Do you often find yourself low on air faster than your buddy? Would you like to maximize your air consumption and extend your bottom time? Here are ten diving tips to help conserve your air and extend your bottom time.
1. Go Diving!!
The one thing that will improve your air consumption more than anything else is more diving. The more comfortable you get in the water, the less air you’re going to use. It’s a function of familiarity and learning to relax underwater. Inexperienced divers are famous for burning through their air supply at a furious rate, so get out there and get more experience. You may not be a new diver, but unless you dive almost every week it’s still an unnatural activity. If you Go Diving, your body will get used to the idea, and you’ll breathe less.
2. Breathe Deeply and Slowly
You should not be taking lots of short, shallow breaths. You should breathe in deeply and slowly and slowly exhale. Do not hold your breath to try and decrease air consumption – you’ll only make it worse and it’s dangerous.
3. Slow and Steady Movements
You should use a minimum of movement when you dive. The more you are moving around underwater, the more air you will use. Focus and concentrate on your movements and minimize grand gestures and fidgeting. The energy cost of speed is even more than you might think: Swim half as fast as you do now, and you’ll use less air. It takes more air to feed the major muscle groups in your body so any time you can minimize movement you’ll improve your air consumption.
Keep your hands (“quiet”) and in front of you (or whatever position you are comfortable with). You usually don’t need them to swim so don’t use them. Just move forward with your fins.

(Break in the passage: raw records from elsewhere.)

Relaxed structures: NbSe2

Sheets with different numbers of (0001) layers were taken from layered NbSe2, stacked as in the bulk. Each sheet stands free in vacuum, and its atoms and in-plane lattice relaxed.

A sheet of NbSe2 (R3m), 1 layer, relaxed in PBE+D3(BJ) (VASP):
3
Lattice="3.434 0 0 -1.717 2.974 0 0 0 16.3634" pbc="T T F"
Se 0 1.983 6.499
Nb 1.717 0.991 8.183
Se 0 1.983 9.868

A sheet of NbSe2 (R3m), 2 layers, relaxed in PBE+D3(BJ) (VASP):
6
Lattice="3.4268 0 0 -1.7134 2.9677 0 0 0 22.5637" pbc="T T F"
Se 0 1.978 6.472
Nb 1.713 0.989 8.166
Se 0 1.978 9.842
Se 0 0 12.725
Nb 0 1.978 14.404
Se 0 0 16.093

A sheet of NbSe2 (R3m), 3 layers, relaxed in PBE+D3(BJ) (VASP):
9
Lattice="3.4243 0 0 -1.7122 2.9656 0 0 0 28.7641" pbc="T T F"
Se 0 1.977 6.454
Nb 1.712 0.989 8.152
Se 0 1.977 9.828
Se 0 0 12.7
Nb 0 1.977 14.386
Se 0 0 16.063
Se 1.712 0.989 18.941
Nb 0 0 20.619
Se 1.712 0.989 22.311

A sheet of NbSe2 (R3m), 4 layers, relaxed in PBE+D3(BJ) (VASP):
12
Lattice="3.423 0 0 -1.7115 2.9644 0 0 0 34.9645" pbc="T T F"
Se 0 1.976 6.439
Nb 1.712 0.988 8.14
Se 0 1.976 9.816
Se 0 0 12.686
Nb 0 1.976 14.374
Se 0 0 16.05
Se 1.712 0.988 18.913
Nb 0 0 20.599
Se 1.712 0.988 22.277
Se 0 1.976 25.154
Nb 1.712 0.988 26.833
Se 0 1.976 28.526

Relaxed structures: GeSi3

In GeSi3, every Ge atom was replaced by C or Sn. Each began in the structure of GeSi3, and the atoms and the lattice relaxed within its symmetry.

GeSi3 (P-6m2), relaxed in LDA (Quantum ESPRESSO):
{"group": "P-6m2", "cell": {"a": 3.835, "c": 12.676}, "sites": [["Ge", "2g", 0, 0, 0.3426], ["Si", "2g", 0, 0, 0.1539], ["Si", "2h", "1/3", "2/3", 0.0929], ["Si", "2h", "1/3", "2/3", 0.4076]]}

GeSi3 (P-6m2), relaxed in r2SCAN+rVV10 (VASP):
{"group": "P-6m2", "cell": {"a": 3.858, "c": 12.764}, "sites": [["Ge", "2g", 0, 0, 0.3427], ["Si", "2g", 0, 0, 0.154], ["Si", "2h", "1/3", "2/3", 0.0929], ["Si", "2h", "1/3", "2/3", 0.4077]]}

CSi3 (P-6m2), relaxed in PBEsol (VASP):
{"group": "P-6m2", "cell": {"a": 3.37, "c": 11.808}, "sites": [["C", "2g", 0, 0, 0.3526], ["Si", "2g", 0, 0, 0.1914], ["Si", "2h", "1/3", "2/3", 0.0974], ["Si", "2h", "1/3", "2/3", 0.3999]]}

CSi3 (P-6m2), relaxed in LDA (Quantum ESPRESSO):
{"group": "P-6m2", "cell": {"a": 3.349, "c": 11.723}, "sites": [["C", "2g", 0, 0, 0.3524], ["Si", "2g", 0, 0, 0.1911], ["Si", "2h", "1/3", "2/3", 0.0974], ["Si", "2h", "1/3", "2/3", 0.3998]]}

CSi3 (P-6m2), relaxed in r2SCAN+rVV10 (VASP):
{"group": "P-6m2", "cell": {"a": 3.414, "c": 11.678}, "sites": [["C", "2g", 0, 0, 0.351], ["Si", "2g", 0, 0, 0.1871], ["Si", "2h", "1/3", "2/3", 0.0987], ["Si", "2h", "1/3", "2/3", 0.3989]]}

SnSi3 (P-6m2), relaxed in LDA (Quantum ESPRESSO):
{"group": "P-6m2", "cell": {"a": 3.983, "c": 13.232}, "sites": [["Si", "2g", 0, 0, 0.1419], ["Si", "2h", "1/3", "2/3", 0.0892], ["Si", "2h", "1/3", "2/3", 0.4124], ["Sn", "2g", 0, 0, 0.3366]]}

SnSi3 (P-6m2), relaxed in r2SCAN+rVV10 (VASP):
{"group": "P-6m2", "cell": {"a": 4.012, "c": 13.347}, "sites": [["Si", "2g", 0, 0, 0.1429], ["Si", "2h", "1/3", "2/3", 0.0891], ["Si", "2h", "1/3", "2/3", 0.4126], ["Sn", "2g", 0, 0, 0.3375]]}

SnSi3 (P-6m2), held on the lattice of GeSi3, relaxed in LDA (Quantum ESPRESSO):
{"group": "P-6m2", "cell": {"a": 3.835, "c": 12.67}, "sites": [["Si", "2g", 0, 0, 0.139], ["Si", "2h", "1/3", "2/3", 0.0898], ["Si", "2h", "1/3", "2/3", 0.4122], ["Sn", "2g", 0, 0, 0.3335]]}

SnSi3 (P-6m2), held on the lattice of GeSi3, relaxed in r2SCAN+rVV10 (VASP):
{"group": "P-6m2", "cell": {"a": 3.858, "c": 12.76}, "sites": [["Si", "2g", 0, 0, 0.1401], ["Si", "2h", "1/3", "2/3", 0.0897], ["Si", "2h", "1/3", "2/3", 0.4125], ["Sn", "2g", 0, 0, 0.3345]]}

Relaxed structures: AlSc2N3

Films of AlSc2N3 with (001) faces were cut to different thicknesses. Each has the bulk's composition, and bare surfaces. Indices refer to the conventional cell of the ordered crystal (Immm). On the cubic axes of the simpler crystal in which Sc and Al aren't told apart, (001) is of the type {110}. The in-plane lattice was held at the bulk's, and all atoms relaxed.

The (001) surface of AlSc2N3 (Immm), 4.6 Å film, relaxed in PBE (VASP):
6
Lattice="4.4658 0 0 0 3.085 0 0 0 16.0705" pbc="T T F"
Sc 2.233 1.543 6.578
N 0 1.543 6.654
Al 0 0 8.035
N 2.233 0 8.035
N 0 1.543 9.417
Sc 2.233 1.543 9.493

The (001) surface of AlSc2N3 (Immm), 9.2 Å film, relaxed in PBE (VASP):
12
Lattice="4.4658 0 0 0 3.085 0 0 0 20.6887" pbc="T T F"
Sc 2.233 1.543 6.615
N 0 1.543 6.684
Al 0 0 7.898
N 2.233 0 7.976
N 0 1.543 9.534
Sc 2.233 1.543 9.636
Sc 0 0 11.053
N 2.233 0 11.154
N 0 1.543 12.713
Al 2.233 1.543 12.791
N 2.233 0 14.005
Sc 0 0 14.074

The (001) surface of AlSc2N3 (Immm), 13.9 Å film, relaxed in PBE (VASP):
18
Lattice="4.4658 0 0 0 3.085 0 0 0 25.307" pbc="T T F"
Sc 2.233 1.543 6.609
N 0 1.543 6.68
Al 0 0 7.917
N 2.233 0 7.985
N 0 1.543 9.511
Sc 2.233 1.543 9.615
Sc 0 0 11.107
N 2.233 0 11.207
N 0 1.543 12.654
Al 2.233 1.543 12.654
N 2.233 0 14.1
Sc 0 0 14.2
Sc 2.233 1.543 15.692
N 0 1.543 15.796
N 2.233 0 17.322
Al 0 0 17.39
N 0 1.543 18.627
Sc 2.233 1.543 18.698

The (001) surface of AlSc2N3 (Immm), 18.5 Å film, relaxed in PBE (VASP):
24
Lattice="4.4658 0 0 0 3.085 0 0 0 29.9253" pbc="T T F"
Sc 2.233 1.543 6.609
N 0 1.543 6.68
Al 0 0 7.913
N 2.233 0 7.982
N 0 1.543 9.516
Sc 2.233 1.543 9.618
Sc 0 0 11.095
N 2.233 0 11.193
N 0 1.543 12.665
Al 2.233 1.543 12.67
N 2.233 0 14.071
Sc 0 0 14.175
Sc 2.233 1.543 15.751
N 0 1.543 15.855
Al 0 0 17.255
N 2.233 0 17.261
N 0 1.543 18.732
Sc 2.233 1.543 18.83
Sc 0 0 20.307
N 2.233 0 20.409
N 0 1.543 21.944
Al 2.233 1.543 22.012
N 2.233 0 23.245
Sc 0 0 23.316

And, if you’re on a drift dive you usually don’t even need those.
4. Streamline Everything
Unsecured hoses, gauges, and computers create drag in the water, resulting in an increase in air consumption. Make sure you have nothing dangling from your gear setup. Get rid of those scuba accessories you don’t use and make sure that you have everything secured as close as possible to your body. This has the added benefit of not damaging the coral from dangling equipment.
5. Get Neutrally Buoyant
This skill, probably more than any other, will result in an improvement in your air consumption rate. This is often easier said than done, so practice, practice, practice. Ideally, you want to be able to stay level at the safety stop with no air in your BC and about 500 psi in your tank. If you are not properly weighted you will be putting air in the BC, letting air out of the BC and struggling to stay at the desired depth. Obviously, this is not the way to conserve air.
6. Inspect your Gear and Fix Leaks
Even the smallest of air leaking from your equipment can use up a noticeable amount of air and may be a sign of more serious trouble ahead. A mask that doesn’t seal is another kind of leak that must be dealt with, in that you have to constantly blow air into it to clear out the water. It’s also a source of stress, which needlessly elevates your breathing rate and thereby reduces your breathing efficiency. Detune your octo or mount it carefully so that the mouthpiece points downward. Check your O-rings, inflater hose and connection points, and have your gear serviced as recommended by the manufacturer.
7. Stay Horizontal
Streamline your body in the water and stay horizontal. The more vertical you are, the greater the resistance you will need to overcome and consequently, the more air you will use. Adjust your weights, tank, and BCD if you find you’re diving more vertically than horizontally.
8. Go Shallower
If you remember from your initial open water training, you use more air the deeper you descend. Consequently, if you are concerned about your dive being cut short due to a low air situation, you can always ascend a few feet above the group so you will use less air. Remember, your regulator has to deliver air at the same pressure as the water, so a lungful at 33 feet (two atmospheres) takes twice as much out of your tank as does the same breath at the surface. At 99 feet (four atmospheres) it takes four times as much as the same breath at the surface. It’s physics – there’s absolutely nothing you can do about it except stay shallower and avoid being deeper than you have to be.
9. Minimize the Lead
If you’re overweighted, you have to put more air into your BC to float it and be neutral. The inflated BC is larger and requires more energy and oxygen to push it through the water. An extra eight pounds of lead means your BC is one gallon bigger when inflated enough to make you neutral.
10. Go Slow, Relax and Enjoy
Remember, you’re diving, NOT swimming. This is not a race or competition to see who can cover the most territory. Keep your hands quiet and make steady, fluid fin kicks as you enjoy the sights. There is no need to be darting all over the place. Just go with the flow (literally on a drift dive) and your dive will last longer and you will enjoy the experience more.